- Source text
FEDERAL COURT OF AUSTRALIA

 

Furlong v APN Development and Delivery Pty Ltd

[2005] FCA 1915


FURLONG v APN DEVELOPMENT AND DELIVERY PTY LTD

 

VID 905 OF 2005

 

NORTH J

30 NOVEMBER 2005

MELBOURNE



IN THE FEDERAL COURT OF AUSTRALIA

 

VICTORIA DISTRICT REGISTRY

VID 905 OF 2005

 

BETWEEN:

MURRAY FURLONG

APPLICANT

 

AND:

APN DEVELOPMENT AND DELIVERY PTY LIMITED (ACN 073 853 675) (FORMERLY AUSTRALIAN PROPERTY NETWORK PTY LTD)

RESPONDENT

 

JUDGE:

NORTH J

DATE OF ORDER:

30 NOVEMBER 2005

WHERE MADE:

MELBOURNE

 

THE COURT ORDERS THAT:

 

1.                  The application is dismissed.


Note:    Settlement and entry of orders is dealt with in Order 36 of the Federal Court Rules.




IN THE FEDERAL COURT OF AUSTRALIA

 

VICTORIA DISTRICT REGISTRY

VID 905 OF 2005

 

BETWEEN:

MURRAY FURLONG

APPLICANT

 

AND:

APN DEVELOPMENT AND DELIVERY PTY LIMITED (ACN 073 853 675) (FORMERLY AUSTRALIAN PROPERTY NETWORK PTY LTD)

RESPONDENT

 

 

JUDGE:

NORTH J

DATE:

30 NOVEMBER 2005

PLACE:

MELBOURNE


REASONS FOR JUDGMENT

1                     Before the Court is an application under s 187AD(1)(a) of the Workplace Relations Act 1996 (Cth) (the Act) in relation to a contravention by APN Development and Delivery Pty Ltd, the respondent, of s 187AA(1) of the Act.

2                     The respondent admitted having paid some of its employees during work stoppages on 6 August 2003 and 23 October 2003. The work stoppage constituted industrial action as defined by the Act, and the respondent accepted that it was in breach of s 187AA(1) of the Act. The contraventions involved payment to eight employees for three hours work on 6 August 2003, a total of $534.78, and further nine employees for three hours on 23 October 2003, a total of $598.62. In each case the stoppage occurred on the site at 380-390 Latrobe Street, Melbourne.  In each case the stoppage followed the death of a building worker at another site.  The first stoppage followed the death of a worker on 1 August 2003 in Shepparton while performing irrigation channel works, and the second stoppage followed the death of a building worker on 22 October 2003 in Deer Park while performing asbestos roof removal work.  It is accepted by the parties that both deaths did not relate to the Latrobe Street site.  Nonetheless, the stoppages occurred in conformity with a union policy which required a safety audit on all building sites following a death in the industry.

- Activity
According to the court judgment in Furlong v APN Development and Delivery Pty Ltd, what total amount did the respondent pay to eight employees for three hours on 6 August 2003?

- Information
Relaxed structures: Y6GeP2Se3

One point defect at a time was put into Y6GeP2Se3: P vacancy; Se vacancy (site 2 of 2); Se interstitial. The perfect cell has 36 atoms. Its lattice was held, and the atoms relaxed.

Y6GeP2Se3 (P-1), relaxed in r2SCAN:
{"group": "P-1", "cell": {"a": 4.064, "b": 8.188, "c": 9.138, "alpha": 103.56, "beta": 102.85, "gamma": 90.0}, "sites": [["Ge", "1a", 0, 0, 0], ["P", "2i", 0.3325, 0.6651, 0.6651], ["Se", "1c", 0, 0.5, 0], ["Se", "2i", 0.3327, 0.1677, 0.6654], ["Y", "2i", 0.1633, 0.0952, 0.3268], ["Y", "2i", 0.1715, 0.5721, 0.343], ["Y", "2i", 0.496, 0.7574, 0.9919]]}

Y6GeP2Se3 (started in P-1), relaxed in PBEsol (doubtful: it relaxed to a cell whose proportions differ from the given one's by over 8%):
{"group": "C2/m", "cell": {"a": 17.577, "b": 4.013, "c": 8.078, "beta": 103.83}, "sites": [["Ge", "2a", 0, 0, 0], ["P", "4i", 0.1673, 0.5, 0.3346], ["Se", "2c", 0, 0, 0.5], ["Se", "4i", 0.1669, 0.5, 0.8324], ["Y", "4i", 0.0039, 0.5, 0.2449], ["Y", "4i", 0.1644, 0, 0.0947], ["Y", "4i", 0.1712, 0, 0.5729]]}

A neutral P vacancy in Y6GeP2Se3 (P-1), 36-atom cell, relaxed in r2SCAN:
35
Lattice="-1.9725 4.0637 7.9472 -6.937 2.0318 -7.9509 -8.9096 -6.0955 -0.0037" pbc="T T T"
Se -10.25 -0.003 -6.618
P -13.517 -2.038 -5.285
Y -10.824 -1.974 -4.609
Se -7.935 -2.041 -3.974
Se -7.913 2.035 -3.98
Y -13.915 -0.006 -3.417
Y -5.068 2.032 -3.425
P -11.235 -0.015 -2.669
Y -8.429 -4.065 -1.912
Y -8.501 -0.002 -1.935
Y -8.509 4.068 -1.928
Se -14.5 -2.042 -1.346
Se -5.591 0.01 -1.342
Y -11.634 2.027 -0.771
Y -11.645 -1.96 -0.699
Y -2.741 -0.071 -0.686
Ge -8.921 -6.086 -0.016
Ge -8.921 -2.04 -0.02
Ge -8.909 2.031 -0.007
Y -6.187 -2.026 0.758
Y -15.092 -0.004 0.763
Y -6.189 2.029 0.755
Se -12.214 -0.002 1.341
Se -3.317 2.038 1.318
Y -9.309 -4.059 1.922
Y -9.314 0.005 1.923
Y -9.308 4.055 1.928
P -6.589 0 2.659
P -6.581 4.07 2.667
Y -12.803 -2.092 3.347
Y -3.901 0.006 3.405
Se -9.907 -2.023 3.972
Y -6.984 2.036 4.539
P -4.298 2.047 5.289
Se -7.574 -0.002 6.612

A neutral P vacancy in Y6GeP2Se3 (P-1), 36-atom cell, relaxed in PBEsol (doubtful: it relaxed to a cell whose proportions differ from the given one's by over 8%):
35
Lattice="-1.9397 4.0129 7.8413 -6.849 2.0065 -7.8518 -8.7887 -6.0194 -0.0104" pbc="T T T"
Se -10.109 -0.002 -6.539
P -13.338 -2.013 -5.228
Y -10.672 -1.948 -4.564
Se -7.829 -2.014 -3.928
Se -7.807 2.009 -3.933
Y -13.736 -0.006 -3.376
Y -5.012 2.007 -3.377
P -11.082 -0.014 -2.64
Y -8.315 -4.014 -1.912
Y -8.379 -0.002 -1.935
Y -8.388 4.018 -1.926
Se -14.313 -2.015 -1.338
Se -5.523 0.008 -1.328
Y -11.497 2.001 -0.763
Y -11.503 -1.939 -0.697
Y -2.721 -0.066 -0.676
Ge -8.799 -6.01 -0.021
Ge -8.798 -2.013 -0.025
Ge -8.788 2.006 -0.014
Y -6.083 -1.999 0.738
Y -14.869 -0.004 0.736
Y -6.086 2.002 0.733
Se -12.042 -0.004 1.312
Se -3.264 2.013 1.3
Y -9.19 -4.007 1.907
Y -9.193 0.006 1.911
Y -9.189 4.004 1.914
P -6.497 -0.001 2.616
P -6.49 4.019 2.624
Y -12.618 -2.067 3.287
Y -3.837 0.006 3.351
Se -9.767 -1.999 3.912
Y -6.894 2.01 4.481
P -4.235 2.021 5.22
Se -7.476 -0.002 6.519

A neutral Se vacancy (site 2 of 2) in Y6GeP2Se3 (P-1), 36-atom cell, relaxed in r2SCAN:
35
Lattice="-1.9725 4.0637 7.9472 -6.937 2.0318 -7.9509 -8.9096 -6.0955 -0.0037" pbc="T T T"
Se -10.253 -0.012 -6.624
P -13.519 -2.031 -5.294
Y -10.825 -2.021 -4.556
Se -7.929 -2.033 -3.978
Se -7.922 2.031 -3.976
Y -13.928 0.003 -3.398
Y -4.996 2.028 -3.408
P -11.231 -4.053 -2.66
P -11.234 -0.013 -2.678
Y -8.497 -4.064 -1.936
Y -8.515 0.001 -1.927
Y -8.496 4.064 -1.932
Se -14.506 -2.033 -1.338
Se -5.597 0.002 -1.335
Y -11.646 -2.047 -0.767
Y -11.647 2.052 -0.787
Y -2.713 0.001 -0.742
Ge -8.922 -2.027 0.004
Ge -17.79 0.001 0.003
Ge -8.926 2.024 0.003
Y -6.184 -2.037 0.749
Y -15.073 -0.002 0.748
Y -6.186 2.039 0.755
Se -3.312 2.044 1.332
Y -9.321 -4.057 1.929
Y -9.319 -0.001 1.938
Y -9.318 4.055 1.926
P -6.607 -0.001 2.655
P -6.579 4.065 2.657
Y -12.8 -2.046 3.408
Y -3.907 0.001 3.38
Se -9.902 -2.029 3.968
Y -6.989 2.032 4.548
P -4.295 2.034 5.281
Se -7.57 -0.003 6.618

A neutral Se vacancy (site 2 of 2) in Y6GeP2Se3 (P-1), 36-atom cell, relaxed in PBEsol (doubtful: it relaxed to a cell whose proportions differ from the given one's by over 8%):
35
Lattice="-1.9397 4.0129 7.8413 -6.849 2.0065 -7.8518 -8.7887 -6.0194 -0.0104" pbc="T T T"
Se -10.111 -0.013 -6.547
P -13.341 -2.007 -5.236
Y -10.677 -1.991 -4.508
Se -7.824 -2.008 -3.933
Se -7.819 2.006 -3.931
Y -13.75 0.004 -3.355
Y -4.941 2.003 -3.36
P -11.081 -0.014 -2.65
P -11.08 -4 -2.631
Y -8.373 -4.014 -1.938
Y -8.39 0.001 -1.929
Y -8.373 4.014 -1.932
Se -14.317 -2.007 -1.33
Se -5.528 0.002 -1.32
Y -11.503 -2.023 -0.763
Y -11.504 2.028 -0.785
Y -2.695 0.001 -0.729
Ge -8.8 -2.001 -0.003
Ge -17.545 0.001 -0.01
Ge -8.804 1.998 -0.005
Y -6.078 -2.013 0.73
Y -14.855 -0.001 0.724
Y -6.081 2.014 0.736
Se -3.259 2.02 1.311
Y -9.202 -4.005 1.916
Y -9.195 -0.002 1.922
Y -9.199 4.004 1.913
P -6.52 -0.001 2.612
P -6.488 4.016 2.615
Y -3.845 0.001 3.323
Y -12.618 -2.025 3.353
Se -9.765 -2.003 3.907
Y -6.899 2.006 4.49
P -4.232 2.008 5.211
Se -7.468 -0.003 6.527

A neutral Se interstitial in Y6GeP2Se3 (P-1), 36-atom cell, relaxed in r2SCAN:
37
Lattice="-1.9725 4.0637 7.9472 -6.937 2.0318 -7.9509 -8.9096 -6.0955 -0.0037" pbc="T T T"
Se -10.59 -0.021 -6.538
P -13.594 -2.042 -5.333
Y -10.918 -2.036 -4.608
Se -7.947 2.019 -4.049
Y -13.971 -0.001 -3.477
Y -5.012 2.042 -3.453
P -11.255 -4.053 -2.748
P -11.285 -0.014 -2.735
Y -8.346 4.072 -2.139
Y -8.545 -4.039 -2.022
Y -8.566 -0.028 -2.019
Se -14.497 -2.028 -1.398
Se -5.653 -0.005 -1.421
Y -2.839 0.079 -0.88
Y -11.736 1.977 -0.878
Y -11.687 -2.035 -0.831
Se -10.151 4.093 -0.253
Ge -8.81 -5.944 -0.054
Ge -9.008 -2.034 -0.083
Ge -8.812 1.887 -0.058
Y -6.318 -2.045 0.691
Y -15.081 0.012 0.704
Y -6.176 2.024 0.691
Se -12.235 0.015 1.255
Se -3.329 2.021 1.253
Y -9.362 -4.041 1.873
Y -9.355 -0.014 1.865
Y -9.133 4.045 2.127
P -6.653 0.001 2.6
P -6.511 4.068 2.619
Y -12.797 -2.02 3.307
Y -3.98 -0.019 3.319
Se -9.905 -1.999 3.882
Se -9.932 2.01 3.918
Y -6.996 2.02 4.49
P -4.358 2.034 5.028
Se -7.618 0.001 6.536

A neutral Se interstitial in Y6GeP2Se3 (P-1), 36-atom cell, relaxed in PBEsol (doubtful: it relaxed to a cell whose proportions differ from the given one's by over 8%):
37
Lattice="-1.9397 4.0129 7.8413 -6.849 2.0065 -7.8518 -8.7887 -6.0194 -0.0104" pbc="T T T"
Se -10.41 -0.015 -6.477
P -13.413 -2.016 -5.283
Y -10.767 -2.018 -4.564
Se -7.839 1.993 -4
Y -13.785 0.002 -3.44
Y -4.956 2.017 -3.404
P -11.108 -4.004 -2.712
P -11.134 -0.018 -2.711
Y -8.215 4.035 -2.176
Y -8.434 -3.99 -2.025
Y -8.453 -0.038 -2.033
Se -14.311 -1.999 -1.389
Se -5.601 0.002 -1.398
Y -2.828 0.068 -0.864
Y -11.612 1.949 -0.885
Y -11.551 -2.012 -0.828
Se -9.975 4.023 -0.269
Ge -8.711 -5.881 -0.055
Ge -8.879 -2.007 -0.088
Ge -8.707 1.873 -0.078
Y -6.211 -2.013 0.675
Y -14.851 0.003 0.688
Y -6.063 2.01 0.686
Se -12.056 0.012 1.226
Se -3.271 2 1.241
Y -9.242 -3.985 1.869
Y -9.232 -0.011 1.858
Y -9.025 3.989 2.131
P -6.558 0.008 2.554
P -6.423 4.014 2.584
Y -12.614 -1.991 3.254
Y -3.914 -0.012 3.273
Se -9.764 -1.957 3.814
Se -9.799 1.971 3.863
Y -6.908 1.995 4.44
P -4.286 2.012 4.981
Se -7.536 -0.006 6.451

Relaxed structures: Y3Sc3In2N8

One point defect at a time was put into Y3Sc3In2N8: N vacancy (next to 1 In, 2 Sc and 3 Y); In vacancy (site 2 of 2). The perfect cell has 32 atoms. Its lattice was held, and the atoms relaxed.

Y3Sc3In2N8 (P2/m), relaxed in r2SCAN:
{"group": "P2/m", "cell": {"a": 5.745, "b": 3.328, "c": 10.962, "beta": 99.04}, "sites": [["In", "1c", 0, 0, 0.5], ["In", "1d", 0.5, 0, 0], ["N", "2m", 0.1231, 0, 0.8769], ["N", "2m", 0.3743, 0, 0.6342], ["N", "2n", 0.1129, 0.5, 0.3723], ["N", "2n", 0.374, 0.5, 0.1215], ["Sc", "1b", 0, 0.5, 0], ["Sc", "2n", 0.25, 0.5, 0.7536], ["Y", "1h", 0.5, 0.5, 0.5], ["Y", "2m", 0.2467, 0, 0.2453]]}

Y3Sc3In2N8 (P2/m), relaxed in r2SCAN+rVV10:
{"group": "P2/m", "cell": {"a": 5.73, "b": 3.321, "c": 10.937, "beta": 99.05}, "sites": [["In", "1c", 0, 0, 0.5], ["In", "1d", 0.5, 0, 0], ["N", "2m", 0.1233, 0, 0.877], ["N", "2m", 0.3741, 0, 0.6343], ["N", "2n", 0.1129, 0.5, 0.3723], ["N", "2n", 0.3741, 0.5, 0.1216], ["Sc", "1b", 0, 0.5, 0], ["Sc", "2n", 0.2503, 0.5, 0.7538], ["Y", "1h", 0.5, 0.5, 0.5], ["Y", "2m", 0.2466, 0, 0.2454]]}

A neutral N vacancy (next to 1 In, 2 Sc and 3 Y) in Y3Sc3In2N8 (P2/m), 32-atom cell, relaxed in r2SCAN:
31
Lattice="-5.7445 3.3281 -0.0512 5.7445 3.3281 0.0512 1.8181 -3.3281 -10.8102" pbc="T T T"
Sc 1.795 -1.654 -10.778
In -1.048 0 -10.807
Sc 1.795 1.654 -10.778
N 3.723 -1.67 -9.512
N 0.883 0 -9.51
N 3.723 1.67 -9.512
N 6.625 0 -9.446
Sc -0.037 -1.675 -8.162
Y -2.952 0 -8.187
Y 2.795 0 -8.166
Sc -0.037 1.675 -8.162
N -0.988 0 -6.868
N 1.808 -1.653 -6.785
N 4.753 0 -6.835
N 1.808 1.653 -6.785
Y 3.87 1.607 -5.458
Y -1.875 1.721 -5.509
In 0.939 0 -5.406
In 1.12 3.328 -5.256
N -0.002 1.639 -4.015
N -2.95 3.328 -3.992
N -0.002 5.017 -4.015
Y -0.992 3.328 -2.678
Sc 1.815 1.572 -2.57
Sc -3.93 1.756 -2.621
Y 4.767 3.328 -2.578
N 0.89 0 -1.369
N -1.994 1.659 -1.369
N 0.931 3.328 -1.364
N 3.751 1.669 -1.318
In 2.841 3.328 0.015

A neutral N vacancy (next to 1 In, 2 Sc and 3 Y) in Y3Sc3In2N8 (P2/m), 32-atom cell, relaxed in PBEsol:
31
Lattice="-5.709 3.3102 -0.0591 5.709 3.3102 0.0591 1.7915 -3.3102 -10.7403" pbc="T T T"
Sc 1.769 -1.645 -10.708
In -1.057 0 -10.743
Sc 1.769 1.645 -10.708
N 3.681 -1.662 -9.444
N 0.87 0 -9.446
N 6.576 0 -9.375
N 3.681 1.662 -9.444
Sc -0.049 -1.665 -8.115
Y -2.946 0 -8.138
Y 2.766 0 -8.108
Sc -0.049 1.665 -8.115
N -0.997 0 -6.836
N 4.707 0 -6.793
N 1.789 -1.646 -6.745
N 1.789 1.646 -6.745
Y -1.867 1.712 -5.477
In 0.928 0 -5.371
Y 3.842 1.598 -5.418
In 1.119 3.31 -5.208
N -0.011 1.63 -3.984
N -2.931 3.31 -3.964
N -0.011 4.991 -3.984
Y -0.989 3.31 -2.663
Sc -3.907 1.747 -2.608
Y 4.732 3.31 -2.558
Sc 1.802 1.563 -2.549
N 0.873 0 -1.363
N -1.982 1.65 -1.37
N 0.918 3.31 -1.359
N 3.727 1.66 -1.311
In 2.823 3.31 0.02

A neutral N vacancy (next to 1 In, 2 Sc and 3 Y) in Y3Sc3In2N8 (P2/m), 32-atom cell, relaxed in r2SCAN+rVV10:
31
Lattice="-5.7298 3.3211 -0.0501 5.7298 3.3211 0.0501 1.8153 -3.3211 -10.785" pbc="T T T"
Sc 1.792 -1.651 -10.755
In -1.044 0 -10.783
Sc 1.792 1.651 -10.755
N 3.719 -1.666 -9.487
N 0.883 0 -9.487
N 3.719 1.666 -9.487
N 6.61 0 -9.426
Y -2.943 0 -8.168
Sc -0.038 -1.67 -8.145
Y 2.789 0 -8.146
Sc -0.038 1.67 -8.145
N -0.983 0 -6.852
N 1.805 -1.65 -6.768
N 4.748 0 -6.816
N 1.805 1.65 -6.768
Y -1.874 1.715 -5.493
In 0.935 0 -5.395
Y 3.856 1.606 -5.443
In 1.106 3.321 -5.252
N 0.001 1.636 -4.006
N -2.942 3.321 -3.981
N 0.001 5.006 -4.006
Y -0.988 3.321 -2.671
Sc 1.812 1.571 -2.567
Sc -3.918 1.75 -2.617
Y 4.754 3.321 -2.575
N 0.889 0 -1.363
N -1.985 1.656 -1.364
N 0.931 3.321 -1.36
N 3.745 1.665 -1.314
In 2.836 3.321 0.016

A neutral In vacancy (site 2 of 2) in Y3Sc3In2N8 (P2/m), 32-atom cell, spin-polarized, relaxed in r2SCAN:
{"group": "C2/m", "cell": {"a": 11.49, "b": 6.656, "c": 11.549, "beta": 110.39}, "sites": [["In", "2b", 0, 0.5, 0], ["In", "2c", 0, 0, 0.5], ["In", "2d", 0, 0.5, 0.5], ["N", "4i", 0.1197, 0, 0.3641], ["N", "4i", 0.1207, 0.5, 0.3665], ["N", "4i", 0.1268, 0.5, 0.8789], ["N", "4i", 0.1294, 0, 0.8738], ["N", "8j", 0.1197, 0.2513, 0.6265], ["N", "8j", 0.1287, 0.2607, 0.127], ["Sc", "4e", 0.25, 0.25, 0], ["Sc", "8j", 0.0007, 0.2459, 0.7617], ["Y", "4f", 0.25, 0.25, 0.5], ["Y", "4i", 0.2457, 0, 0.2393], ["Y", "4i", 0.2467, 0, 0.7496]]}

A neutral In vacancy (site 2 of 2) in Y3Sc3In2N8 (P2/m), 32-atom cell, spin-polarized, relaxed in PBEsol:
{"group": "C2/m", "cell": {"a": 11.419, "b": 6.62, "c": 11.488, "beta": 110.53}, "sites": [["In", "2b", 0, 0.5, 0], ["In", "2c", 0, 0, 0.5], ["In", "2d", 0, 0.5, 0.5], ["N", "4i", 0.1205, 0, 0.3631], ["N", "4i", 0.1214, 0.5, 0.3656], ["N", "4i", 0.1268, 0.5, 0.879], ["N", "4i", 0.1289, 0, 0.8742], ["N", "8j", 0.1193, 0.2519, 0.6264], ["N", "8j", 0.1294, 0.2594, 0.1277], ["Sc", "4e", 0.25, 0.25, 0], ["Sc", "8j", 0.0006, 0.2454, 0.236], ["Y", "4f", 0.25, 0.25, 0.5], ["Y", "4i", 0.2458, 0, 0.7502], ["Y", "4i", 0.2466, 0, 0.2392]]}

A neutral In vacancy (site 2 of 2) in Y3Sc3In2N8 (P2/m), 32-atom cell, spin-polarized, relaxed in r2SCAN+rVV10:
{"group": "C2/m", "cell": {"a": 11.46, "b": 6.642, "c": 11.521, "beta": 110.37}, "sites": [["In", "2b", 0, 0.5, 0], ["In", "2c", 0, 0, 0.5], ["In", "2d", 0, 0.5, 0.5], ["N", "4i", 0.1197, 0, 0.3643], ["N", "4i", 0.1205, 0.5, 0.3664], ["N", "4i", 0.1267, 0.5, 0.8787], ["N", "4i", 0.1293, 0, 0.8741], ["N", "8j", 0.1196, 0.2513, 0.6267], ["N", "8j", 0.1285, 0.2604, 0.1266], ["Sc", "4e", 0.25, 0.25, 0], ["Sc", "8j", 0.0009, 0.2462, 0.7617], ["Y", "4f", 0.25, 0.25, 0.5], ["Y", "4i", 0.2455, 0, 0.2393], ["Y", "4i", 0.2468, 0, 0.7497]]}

- Written solution
$534.78